(TASK GOAL): Make an exact reproduction of all the data.

(DATA FOR THE TASK):
┌──

Relaxed structures: TaNO

The amount of P in TaNO was varied, by putting it in place of one N atom in cells of 72, 48 and 24 atoms. In each cell the atoms and the lattice relaxed.

P substituting for N in TaNO (P21/c), 4.17% P, relaxed in HSE06:
72
Lattice="5.8716 5.1053 -5.1758 5.847 -5.0008 -5.1012 -3.2525 0.068 -10.2653" pbc="T T T"
O 5.08 1.03 -17.195
Ta 6.796 -0.102 -16.871
O 5.529 -1.526 -16.187
N 2.827 -1.04 -15.361
N 7.311 1.3 -15.441
N 7.839 -1.125 -15.289
N 2.848 3.982 -15.322
O 4.7 1.867 -14.686
O 4.635 -3.276 -14.59
Ta 6.358 -2.179 -14.292
Ta 1.379 2.881 -14.326
Ta 3.457 0.506 -14.098
Ta 3.363 -4.694 -13.888
Ta 8.346 0.289 -13.88
O 5.177 -0.693 -13.679
N 1.944 1.404 -13.012
N 1.869 -3.718 -12.878
N 6.915 1.422 -12.927
N 2.428 3.847 -12.756
P 2.712 -1.265 -12.744
N 7.394 -1.186 -12.705
O -0.774 1.002 -12.076
O 4.269 1.042 -12.117
O 4.23 -4.136 -11.987
O 9.202 0.964 -12.03
Ta 0.869 -0.123 -11.673
Ta 5.907 -0.133 -11.723
Ta 2.962 2.385 -11.417
Ta 7.933 2.393 -11.397
Ta 2.996 -2.889 -11.149
O 4.684 3.5 -11.065
O 4.698 -1.574 -10.97
O -0.33 -1.531 -11.03
N 1.496 1.317 -10.402
N 6.468 1.305 -10.393
N 6.984 -1.145 -10.156
N 1.96 -1.164 -10.109
O 3.791 1.704 -9.526
O 8.746 1.717 -9.506
O 3.808 -3.395 -9.366
Ta 5.5 2.827 -9.197
Ta 0.533 -2.203 -9.113
Ta 5.53 -2.213 -9.132
Ta 2.528 0.308 -8.816
Ta 7.501 0.301 -8.821
O -0.751 -0.813 -8.453
O 4.24 -0.814 -8.472
O 9.212 -0.803 -8.477
O 4.231 4.211 -8.487
N 6.034 -3.682 -7.775
N 1.056 1.361 -7.825
N 6.04 1.376 -7.849
N 1.565 -1.227 -7.559
N 6.549 -1.215 -7.611
N 6.544 3.843 -7.638
O 3.352 0.948 -6.939
Ta 0.099 -0.206 -6.577
Ta 5.064 -0.146 -6.628
Ta 5.076 4.884 -6.631
Ta 2.091 2.351 -6.252
Ta 7.091 2.406 -6.311
Ta 7.057 -2.655 -6.226
O 3.782 -1.597 -5.946
O 3.812 3.463 -5.944
N 5.614 1.367 -5.333
N 5.601 -3.749 -5.225
N 0.643 1.261 -5.246
N 1.105 -1.209 -5.002
O 2.93 1.684 -4.381
Ta 4.564 -2.31 -4.137
Ta 1.671 0.266 -3.678
O 3.365 -0.837 -3.353

P substituting for N in TaNO (P21/c), 4.17% P, relaxed in r2SCAN+rVV10:
72
Lattice="5.8534 5.1049 -5.1725 5.8277 -5.001 -5.0999 -3.2569 0.0654 -10.2777" pbc="T T T"
O 5.045 1.02 -17.196
Ta 6.763 -0.104 -16.875
O 5.5 -1.532 -16.203
N 2.816 -1.043 -15.372
N 7.263 1.298 -15.446
N 7.82 -1.125 -15.296
N 2.837 3.977 -15.332
O 4.666 1.871 -14.684
O 4.61 -3.279 -14.594
Ta 6.331 -2.183 -14.297
Ta 1.361 2.875 -14.333
Ta 3.432 0.5 -14.109
Ta 3.339 -4.698 -13.901
Ta 8.31 0.287 -13.886
O 5.159 -0.687 -13.699
N 1.912 1.397 -13.014
N 1.838 -3.72 -12.887
N 6.873 1.424 -12.928
P 2.701 -1.277 -12.757
N 2.421 3.844 -12.767
N 7.375 -1.19 -12.71
O -0.788 0.994 -12.084
O 4.247 1.041 -12.115
O 4.201 -4.14 -11.987
O 9.166 0.963 -12.024
Ta 0.863 -0.124 -11.685
Ta 5.884 -0.134 -11.723
Ta 2.943 2.386 -11.425
Ta 7.901 2.394 -11.4
Ta 2.969 -2.887 -11.154
O -0.34 -1.536 -11.05
O 4.667 3.497 -11.075
O 4.677 -1.575 -10.976
N 1.473 1.314 -10.408
N 6.43 1.306 -10.393
N 6.97 -1.147 -10.157
N 1.958 -1.165 -10.118
O 3.775 1.701 -9.523
O 8.713 1.719 -9.498
O 3.783 -3.39 -9.364
Ta 5.481 2.825 -9.194
Ta 0.522 -2.205 -9.12
Ta 5.509 -2.215 -9.131
Ta 2.51 0.307 -8.822
Ta 7.471 0.299 -8.823
O -0.754 -0.809 -8.47
O 4.222 -0.812 -8.479
O 9.183 -0.801 -8.48
O 4.213 4.212 -8.493
N 5.998 -3.682 -7.775
N 1.03 1.36 -7.827
N 6.005 1.372 -7.846
N 1.562 -1.228 -7.568
N 6.536 -1.217 -7.611
N 6.535 3.843 -7.636
O 3.336 0.944 -6.935
Ta 0.093 -0.204 -6.58
Ta 5.046 -0.147 -6.622
Ta 5.06 4.885 -6.626
Ta 2.077 2.35 -6.258
Ta 7.067 2.406 -6.31
Ta 7.033 -2.657 -6.227
O 3.768 -1.598 -5.952
O 3.796 3.462 -5.949
N 5.586 1.364 -5.325
N 5.574 -3.749 -5.222
N 0.622 1.261 -5.249
N 1.108 -1.209 -5.009
O 2.916 1.685 -4.374
Ta 4.55 -2.31 -4.128
Ta 1.658 0.265 -3.683
O 3.352 -0.839 -3.359

P substituting for N in TaNO (P21/c), 12.5% P, relaxed in HSE06:
24
Lattice="-4.1323 0.1317 -5.1747 5.0971 5.1438 -0.2084 5.0222 -5.0712 0.1103" pbc="T T T"
N 1.147 -1.053 -5.092
N 1.098 4.001 -5.146
O 3.098 1.789 -4.571
O 2.964 -3.333 -4.357
Ta -0.313 -2.202 -4.126
Ta -0.333 2.906 -4.138
Ta 1.771 0.501 -3.873
Ta 6.788 0.417 -3.826
O 3.451 -0.745 -3.405
O -1.644 -0.841 -3.285
N 0.289 1.447 -2.852
N 5.31 1.413 -2.843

└──

(SOLUTION):
Relaxed structures: TaNO

The amount of P in TaNO was varied, by putting it in place of one N atom in cells of 72, 48 and 24 atoms. In each cell the atoms and the lattice relaxed.

P substituting for N in TaNO (P21/c), 4.17% P, relaxed in HSE06:
72
Lattice="5.8716 5.1053 -5.1758 5.847 -5.0008 -5.1012 -3.2525 0.068 -10.2653" pbc="T T T"
O 5.08 1.03 -17.195
Ta 6.796 -0.102 -16.871
O 5.529 -1.526 -16.187
N 2.827 -1.04 -15.361
N 7.311 1.3 -15.441
N 7.839 -1.125 -15.289
N 2.848 3.982 -15.322
O 4.7 1.867 -14.686
O 4.635 -3.276 -14.59
Ta 6.358 -2.179 -14.292
Ta 1.379 2.881 -14.326
Ta 3.457 0.506 -14.098
Ta 3.363 -4.694 -13.888
Ta 8.346 0.289 -13.88
O 5.177 -0.693 -13.679
N 1.944 1.404 -13.012
N 1.869 -3.718 -12.878
N 6.915 1.422 -12.927
N 2.428 3.847 -12.756
P 2.712 -1.265 -12.744
N 7.394 -1.186 -12.705
O -0.774 1.002 -12.076
O 4.269 1.042 -12.117
O 4.23 -4.136 -11.987
O 9.202 0.964 -12.03
Ta 0.869 -0.123 -11.673
Ta 5.907 -0.133 -11.723
Ta 2.962 2.385 -11.417
Ta 7.933 2.393 -11.397
Ta 2.996 -2.889 -11.149
O 4.684 3.5 -11.065
O 4.698 -1.574 -10.97
O -0.33 -1.531 -11.03
N 1.496 1.317 -10.402
N 6.468 1.305 -10.393
N 6.984 -1.145 -10.156
N 1.96 -1.164 -10.109
O 3.791 1.704 -9.526
O 8.746 1.717 -9.506
O 3.808 -3.395 -9.366
Ta 5.5 2.827 -9.197
Ta 0.533 -2.203 -9.113
Ta 5.53 -2.213 -9.132
Ta 2.528 0.308 -8.816
Ta 7.501 0.301 -8.821
O -0.751 -0.813 -8.453
O 4.24 -0.814 -8.472
O 9.212 -0.803 -8.477
O 4.231 4.211 -8.487
N 6.034 -3.682 -7.775
N 1.056 1.361 -7.825
N 6.04 1.376 -7.849
N 1.565 -1.227 -7.559
N 6.549 -1.215 -7.611
N 6.544 3.843 -7.638
O 3.352 0.948 -6.939
Ta 0.099 -0.206 -6.577
Ta 5.064 -0.146 -6.628
Ta 5.076 4.884 -6.631
Ta 2.091 2.351 -6.252
Ta 7.091 2.406 -6.311
Ta 7.057 -2.655 -6.226
O 3.782 -1.597 -5.946
O 3.812 3.463 -5.944
N 5.614 1.367 -5.333
N 5.601 -3.749 -5.225
N 0.643 1.261 -5.246
N 1.105 -1.209 -5.002
O 2.93 1.684 -4.381
Ta 4.564 -2.31 -4.137
Ta 1.671 0.266 -3.678
O 3.365 -0.837 -3.353

P substituting for N in TaNO (P21/c), 4.17% P, relaxed in r2SCAN+rVV10:
72
Lattice="5.8534 5.1049 -5.1725 5.8277 -5.001 -5.0999 -3.2569 0.0654 -10.2777" pbc="T T T"
O 5.045 1.02 -17.196
Ta 6.763 -0.104 -16.875
O 5.5 -1.532 -16.203
N 2.816 -1.043 -15.372
N 7.263 1.298 -15.446
N 7.82 -1.125 -15.296
N 2.837 3.977 -15.332
O 4.666 1.871 -14.684
O 4.61 -3.279 -14.594
Ta 6.331 -2.183 -14.297
Ta 1.361 2.875 -14.333
Ta 3.432 0.5 -14.109
Ta 3.339 -4.698 -13.901
Ta 8.31 0.287 -13.886
O 5.159 -0.687 -13.699
N 1.912 1.397 -13.014
N 1.838 -3.72 -12.887
N 6.873 1.424 -12.928
P 2.701 -1.277 -12.757
N 2.421 3.844 -12.767
N 7.375 -1.19 -12.71
O -0.788 0.994 -12.084
O 4.247 1.041 -12.115
O 4.201 -4.14 -11.987
O 9.166 0.963 -12.024
Ta 0.863 -0.124 -11.685
Ta 5.884 -0.134 -11.723
Ta 2.943 2.386 -11.425
Ta 7.901 2.394 -11.4
Ta 2.969 -2.887 -11.154
O -0.34 -1.536 -11.05
O 4.667 3.497 -11.075
O 4.677 -1.575 -10.976
N 1.473 1.314 -10.408
N 6.43 1.306 -10.393
N 6.97 -1.147 -10.157
N 1.958 -1.165 -10.118
O 3.775 1.701 -9.523
O 8.713 1.719 -9.498
O 3.783 -3.39 -9.364
Ta 5.481 2.825 -9.194
Ta 0.522 -2.205 -9.12
Ta 5.509 -2.215 -9.131
Ta 2.51 0.307 -8.822
Ta 7.471 0.299 -8.823
O -0.754 -0.809 -8.47
O 4.222 -0.812 -8.479
O 9.183 -0.801 -8.48
O 4.213 4.212 -8.493
N 5.998 -3.682 -7.775
N 1.03 1.36 -7.827
N 6.005 1.372 -7.846
N 1.562 -1.228 -7.568
N 6.536 -1.217 -7.611
N 6.535 3.843 -7.636
O 3.336 0.944 -6.935
Ta 0.093 -0.204 -6.58
Ta 5.046 -0.147 -6.622
Ta 5.06 4.885 -6.626
Ta 2.077 2.35 -6.258
Ta 7.067 2.406 -6.31
Ta 7.033 -2.657 -6.227
O 3.768 -1.598 -5.952
O 3.796 3.462 -5.949
N 5.586 1.364 -5.325
N 5.574 -3.749 -5.222
N 0.622 1.261 -5.249
N 1.108 -1.209 -5.009
O 2.916 1.685 -4.374
Ta 4.55 -2.31 -4.128
Ta 1.658 0.265 -3.683
O 3.352 -0.839 -3.359

P substituting for N in TaNO (P21/c), 12.5% P, relaxed in HSE06:
24
Lattice="-4.1323 0.1317 -5.1747 5.0971 5.1438 -0.2084 5.0222 -5.0712 0.1103" pbc="T T T"
N 1.147 -1.053 -5.092
N 1.098 4.001 -5.146
O 3.098 1.789 -4.571
O 2.964 -3.333 -4.357
Ta -0.313 -2.202 -4.126
Ta -0.333 2.906 -4.138
Ta 1.771 0.501 -3.873
Ta 6.788 0.417 -3.826
O 3.451 -0.745 -3.405
O -1.644 -0.841 -3.285
N 0.289 1.447 -2.852
N 5.31 1.413 -2.843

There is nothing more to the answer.